The study looks at three coastal communities, two on the northern tip of Vancouver Island and one on the north coast. It finds a combined wind potential of 4800 MW. Given the current accessibility to roads and transmission, the study estimates that 1200 MW could be in operation by 2011.
But the gap between the cost of adding combined-cycle gas generation to BC Hydro's generation portfolio and an economically viable selling price for wind needs bridging. Depending on the price of gas and average wind speeds, the cost difference between the two ranges from zero to C$0.05/kWh. While Canada's federal wind power production incentive can help make up the difference, the report points out that is an after-tax value of only about C$0.007/kWh and sets a limit on the amount of support each province can receive to 300 MW. A voluntary commitment by utility BC Hydro to supply 10% of new electricity supplies from renewables would result in "barely tens of MW" by 2011, it adds.

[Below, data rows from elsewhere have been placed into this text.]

MgZnCuInS4 (I-4), +2.25% shear strain between [001] and [110]
functional: r²SCAN
⟨d_NN⟩: 2.355 Å
minimum first-shell distance around S: 2.314 Å
longest S bond length in the first coordination shell: 2.485 Å

PbZrSrO5 (P-1, triclinic), lattice parameters set to CaZrPbO5 values
functional: r²SCAN
⟨d_NN⟩: 2.108 Å
average of the 6 shortest interatomic distances from the Sr site: 2.527 Å

CdZnGe2Bi4 (I-4), -4.5% biaxial strain in the (001) plane, other dimensions held
functional: r²SCAN
⟨d_NN⟩: 2.671 Å
minimum first-shell distance around Bi: 2.641 Å
longest Bi bond length in the first coordination shell: 2.781 Å

beta-AlCo, under +4.5% shear between [001] and [110]
functional: r²SCAN
⟨d_NN⟩: 2.393 Å
minimum first-shell distance around Al: 2.393 Å
longest Al bond length in the first coordination shell: 2.497 Å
We ran DFT (PBEsol) on a neutral Zn vacancy (5-fold site) in Sr2Pd4Zn3In (P-4m2) (30-atom cell) and found that its DOS within ~0.4 eV of EF is 0.380 states/eV per atom.

When the (100) surface of LaRuSn3 (I4mm) (4.7 Å film) is calculated with HSE06 hybrid DFT (remark: doubtful: it includes the strain energy of another functional's geometry), the surface energy γ is 0.98 J m⁻².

Simulation summary

Calculations on AsBi2SbSe2Te4 (Pm, No. 6) with r2SCAN0 (remark: doubtful: it includes the strain energy of another functional's geometry) yield an energy of mixing from BiSbSeTe2 and BiAsSeTe2 in the P2/m structure of -1.450 meV/atom.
- orthorhombic Lu$_3$YS$_3$O$_4$ (Amm2, No. 38): PBEsol hole eff. mass (directional harmonic avg.) 0.785 m₀, Y$_4$S$_3$O$_4$–Lu$_4$S$_3$O$_4$ mixing energy (Amm2 endmembers as reference) 5.207 meV/atom
- AuBiO2 (P21/m): r2SCAN+D3(BJ) cell volume per atom 17.2 Å³/atom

Task: estimate the HSE06 hybrid DFT result for CuAg3Al4O8 (copper silver aluminum oxide) [R-3m].
Answer: ΔH_f -2.06 eV per atom

Q: What does optB88-vdW give for Sn4PtS8Se2 [Cm]?
A: The ΔH_f is -0.45 eV per atom.

Task: estimate the r2SCAN meta-GGA result for LaNiO6I [P312].
Answer: ΔH_f -1.63 eV per atom

Q: What does PET-MAD-S 1.6 (machine-learned potential) give for Ga3Al4N3As4 [Imm2]?
A: The ΔH_f is -0.45 eV per atom.

Q: What does TM give for CaAgBi intermetallic [Pnma] (remark: doubtful: it includes the strain energy of another functional's geometry)?
A: The ΔH_f is -0.54 eV per atom.

Q: What does r²SCAN+D3(BJ)-ATM give for ordered Sc0.375In0.125Al0.5N [Pm]?
A: The ΔH_f is -1.51 eV per atom.

Task: estimate the r2SCAN meta-GGA result for La3Co3Sb (lanthanum cobalt antimonide) [P63/m] (remark: doubtful).
Answer: ΔH_f -0.37 eV per atom

Q: What does MACE-MPA-0 (machine-learned potential) give for TaPt5 intermetallic [Cmmm]?
A: The ΔH_f is -0.55 eV per atom.

Task: estimate the SG4 result for Ba3In2As2P2 [Cm] (remark: doubtful: it includes the strain energy of another functional's geometry).
Answer: ΔH_f -0.77 eV per atom

Task: estimate the HSE06 hybrid DFT result for La2AuSb4 (lanthanum gold antimonide) [P-4m2] (remark: doubtful: it includes the strain energy of another functional's geometry).
Answer: ΔH_f -0.94 eV per atom

Q: What does BEEF-vdW give for ordered SnW0.5Mo0.5S4 [P-6m2]?
A: The ΔH_f is -0.40 eV per atom.

Task: estimate the GGA-PBEsol result for Cr2MnZnF8 (chromium manganese zinc fluoride) [C2/m] (remark: not the ground state).
Answer: ΔH_f -2.18 eV per atom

| compound | space group | case | theory | remark | computed direct band gap [eV] | observed |
|---|---|---|---|---|---|---|
| LaYO3 | P3m1 | (11-20) surface, 9.5 Å film | BLYP | - | 2.985 | - |
| In₃PAsSb(100) surface | Imm2 | 8.9 Å film | PBEsol | - | 0.604 | - |
| alpha-molybdenum ditelluride | - | two-dimensional (2D) nanosheet, 2 layers | HSE03 | - | 1.344 | bulk MoTe2 (P63/mmc): smallest direct gap 1.06 eV (spectroscopic ellipsometry) |
| 3R-molybdenum disulphide | R3m | two-dimensional (2D) nanosheet, 1 layer | LDA | - | 1.856 | - |
| InBeN | Cmce | (001) surface, 5.0 Å film | r2SCAN | - | 1.171 | - |
| Cd₂PI(112̄0) surface | P3m1 | 4.3 Å film | PBEsol | - | 2.567 | - |
| alpha-cristobalite silicon dioxide(100) surface | P4₁2₁2 | 10.1 Å film | PBE0@PBE | - | 5.143 | bulk SiO2 (P42/mnm): optical gap 8.75 eV (single crystal, 290 K, optical absorption threshold) |
| gallium(II) sulfide | P6̄m2 | two-dimensional (2D) nanosheet, 3 layers | PBE+D4 | - | 1.901 | bulk GaS (phase not stated): smallest direct gap 3.05 eV (single crystal, 77 K) |
| c-boron nitride(110) surface | - | 11.5 Å film | HSEsol | - | 4.374 | BN (hexagonal (layered), P63/mmc): smallest direct gap 6.42 eV (film, 300 K, photocurrent excitation spectroscopy) |
| MoW₂S₆ | Cm | two-dimensional (2D) nanosheet, 1 layer | HSE06@PBE | - | 2.215 | - |
| GaAl4P5 | Imm2 | (100) surface, 5.8 Å film | HSE06@PBE | - | 1.284 | - |
| Al₆P₂As₃Sb(010) surface | Cm | 18.2 Å film | HSE06@PBE | - | 2.098 | - |
| SnGeSb4Se4Te4 | Cm | - | HSE06 | doubtful: the gap is so narrow that the bands may be crossed or inverted | 0.118 | - |
| Zr₂SnPtS₈ | C2/m | two-dimensional (2D) nanosheet, 2 layers | PBE0@PBE | - | 2.603 | - |
| LiCuClBr | P3m1 | - | HSE06 | - | 3.183 | - |
| Sr2PdO3 | Immm | - | PBE | - | 0.477 | - |
| LiBC | P63/mmc | (11-20) surface, 4.1 Å film | LDA | - | 0.485 | - |
| BiSbTe₃ | R3m | two-dimensional (2D) nanosheet, 2 layers | HSE06@PBE | - | 0.722 | - |
| CaZn₂Sb₂(112̄0) surface | P3̄m1 | 4.4 Å film | LDA | - | 1.523 | bulk CaZn2Sb2 (P-3m1): band gap 0.26 eV (polycrystal, thermal gap from the Seebeck maximum) |
| TaSiC₂(112̄0) surface | R3m | 6.4 Å film | PBE | - | 0.439 | - |
| In₂Ga₂Se₃Te | Pm | two-dimensional (2D) nanosheet, 1 layer | HSE06@PBE | - | 1.814 | - |
| scandium tantalate | C2/c | - | HSE03 | - | 5.262 | - |
| Sc2O3 | P-3m1 | (11-20) surface, 10.1 Å film | PBEsol | - | 3.099 | bulk Sc2O3 (cubic, Ia-3): band gap 6.0 eV |
| anhydrite (calcium sulphate) | - | (100) slab, 10.5 Å film | r2SCAN+D3(BJ)-ATM | - | 6.567 | - |
| A-lanthana(0001) surface | - | 6.0 Å film | HSE06@PBE | - | 5.523 | La2O3 (C-form, Ia-3): optical gap 5.6 eV (film, onset of strong absorption, UV absorption edge) |
| InVC₂ | R3m | - | HSEsol | - | 1.747 | - |
| titania | P3₁21 | - | PBEsol | - | 3.473 | TiO2 (anatase, I41/amd): smallest direct gap 3.5 eV |
| HgZn₅Te₆ | Cm | - | HSE06@PBE | - | 1.645 | - |
| In₂SeS | R3m | two-dimensional (2D) nanosheet, 3 layers | PBE0@PBE | - | 2.130 | - |
| aluminum arsenide | - | (110)-oriented film, about 10 Å thick | PBE | - | 1.315 | - |
| Sb2Te3 | R-3m | sheet, 3 layers | r2SCAN | - | 0.295 | - |
| 4H-tin(IV) sulfide | P6₃mc | two-dimensional (2D) nanosheet, 4 layers | PBE+D3(BJ) | - | 1.529 | bulk SnS2 (CdI2 type, P-3m1): smallest direct gap 2.88 eV (single crystal, forbidden direct transitions, optical absorption) |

"Additional measures must be put in place to bridge these gaps," the study concludes. "The development of greenhouse gas offsets constitutes one such measure."
HEAD IN THE OIL BARREL
Renewable energy advocates, however, are concerned that the province's recently elected Liberal government is focusing too much on fossil fuel resources. The government has committed C$2 million for technological research into what it calls the "enormous opportunities" in BC's offshore oil and gas deposits and wants a moratorium on their development lifted.
"The future can be bright and prosperous for BC's coastal communities, but not if the BC government remains fixated on developing offshore oil," says Catherine Stewart of Greenpeace, which joined forces with the Living Oceans Society to commission the Helimax report. "Wind is clean, oil is dirty. Wind is limitless, oil is finite. Wind is labour intensive, oil is machine intensive. It's time Premier Gordon Campbell pulls his head out of the oil barrel, supports Kyoto and starts building a sustainable future for BC."
In addition to offshore oil, BC is looking at how its vast coal resources might play a major role in its energy future. The province has estimated coal reserves of more than 255 billion tonnes, but currently has no coal-fired generation. However, BC's energy policy task force believes that should change, saying in an interim report that coal "could be utilised as a significant component of British Columbia's energy potential." While the task force also sees "significant potential" in the development of alternative energy sources, its interim report offered few specifics on how to go about it (Windpower Monthly, February 2002).